Opening the evening was Dorman’s “Uriah” (2009), a terse, blistering tone poem on the biblical story of King David and Bathsheba from the point of view of Bathsheba’s husband, Uriah the Hittite, who is sent by the king into battle (and to his death) after Bathsheba becomes pregnant with David’s child. The piece begins with an outburst of dissonance, and there is an undertone of violence even in its softer moments. Uriah’s death at the hands of enemy soldiers is marked by grinding chords and percussion, but the piece is best heard not as a narrative but as a general indictment of the story’s cruelty, which comes through in the anguished string melody that follows.

Almost as impressive was Dorman’s “Ellef Symphony,” named for the Hebrew word meaning one thousand. The first three of its four movements are based on war poems by Jewish poets from the previous millennium. A simple four-note musical motive knits them together. The music moves from foreboding to violence to elegiac sadness in a way that’s more obvious (and slightly less effective) than in “Uriah,” though it’s orchestrated with punch and imagination. The fourth movement pulls back from the angst and offers a calmer space intended to represent the possibility of peace. Yet perhaps because of what’s come before, and the present millennium’s sorry track record in this regard, it sounded to my ears like an uneasy (and at best temporary) reprieve.
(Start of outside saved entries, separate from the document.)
Estimates, from a fitted model

# ML-estimated characteristic Debye temperature [kelvin]; ML-estimated formation enthalpy [eV/atom]; ML-estimated thermal conductivity [W/(m K)]
Be$_{33}$Mg$_{16}$Y$_{4}$ (space group I$\bar{4}$3d, cubic) is 707 -0.08 36.8
Rb$_{2}$SiSe$_{3}$ is 146 -1.17 0.75
Nb$_{3}$TiSb$_{6}$ is 333 -0.42 4.52
SnCaTe is 216 -1.07 13.7
Gd3Pt is 160 -0.72 3.31
Mn$_{3}$CdO$_{6}$ is 450 -1.86 2.82
Y$_{3}$B$_{2}$Pt$_{7}$ is 278 -0.98 19.4
ScMo$_{4}$Bi$_{2}$ is 267 -0.09 10.8
FeMnBaAs$_{2}$ is 269 -0.73 2.16
MgAs$_{2}$H$_{14}$C$_{4}$N$_{2}$O$_{6}$ is 317 -0.69 1.79
Eu2Ni4Ru2O11 is 412 -1.81 3.90
As$_{2}$Fe$_{3}$O$_{2}$Sr$_{2}$ is 287 -1.42 2.94
Hf8V4Pt4O9 is 323 -2.15 3.15
Ti$_{2}$Ni$_{2}$Sr$_{2}$Sb$_{2}$O is 253 -1.23 2.20
Ba$_{0.42}$Ni$_{4}$Sb$_{10.47}$Sn$_{1.53}$ (space group Im$\bar{3}$, cubic) is 256 -0.24 12.2
Zr$_{2}$Mg$_{6}$Ge$_{5}$ is 383 -0.47 8.5
Yb$_{2}$Pd (space group P6$_{3}$/mmc, hexagonal) is 150 -0.63 9.9
LaCrPO$_{0.97}$F$_{0.03}$ is 313 -2.11 3.42
AsO4CoCl3 (space group P1) is 215 -0.95 2.42
Zr$_{0.8}$Ti$_{0.2}$ is 267 -0.05 16.2
Co$_{2}$NbB$_{2}$ is 611 -0.55 28.7
CsYb2O2 is 214 -2.47 1.50
LaSi$_{6}$Sn$_{6}$ is 292 -0.11 19.2
Ga$_{6}$Sc$_{4}$Zr$_{6}$S$_{27}$ is 320 -1.59 1.55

The two concertos were Mathew Rosenblum’s “Lament/Witches’ Sabbath” (2017) and Wlad Marhulets’ Concerto for Klezmer Clarinet (2008). Rosenblum’s work is grounded in his grandmother’s harrowing story of escaping from Ukraine in 1919. The piece weaves together recordings of his grandmother, as well as field recordings of Jewish and Ukrainian laments, with the orchestra and Krakauer’s clarinet. For good measure, there are musical references to the phantasmagorical last movement of Berlioz’s “Symphonie Fantastique.”

That’s a lot of conceptual material for a single piece, and the musical surface reflects this, with so much information sometimes vying for the listener’s ear that it can be difficult to absorb. Fortunately, the sound of Krakauer’s instrument — keening, awash in bent notes and ornamentation — cuts through the texture at every junction, pairing brilliantly with Rosenblum’s microtonally accented language. A blazing cadenza for the soloist unleashed a stew of sorrow and incantation: here was the madness advertised in the concert’s title.

Marhulets’ concerto is more modest in ambition, a three-movement work full of conventional klezmer-style melodies and rhythms. Marhulets’ experience as a film composer is apparent throughout, and one cheesy yet entertaining passage sounds, in the words of the program note, like “the soundtrack to a ’70s police thriller scene.” It’s not a particularly involving piece, but it’s well scored and offered Krakauer the opportunity to put the soulful, lyrical side of his artistry on display.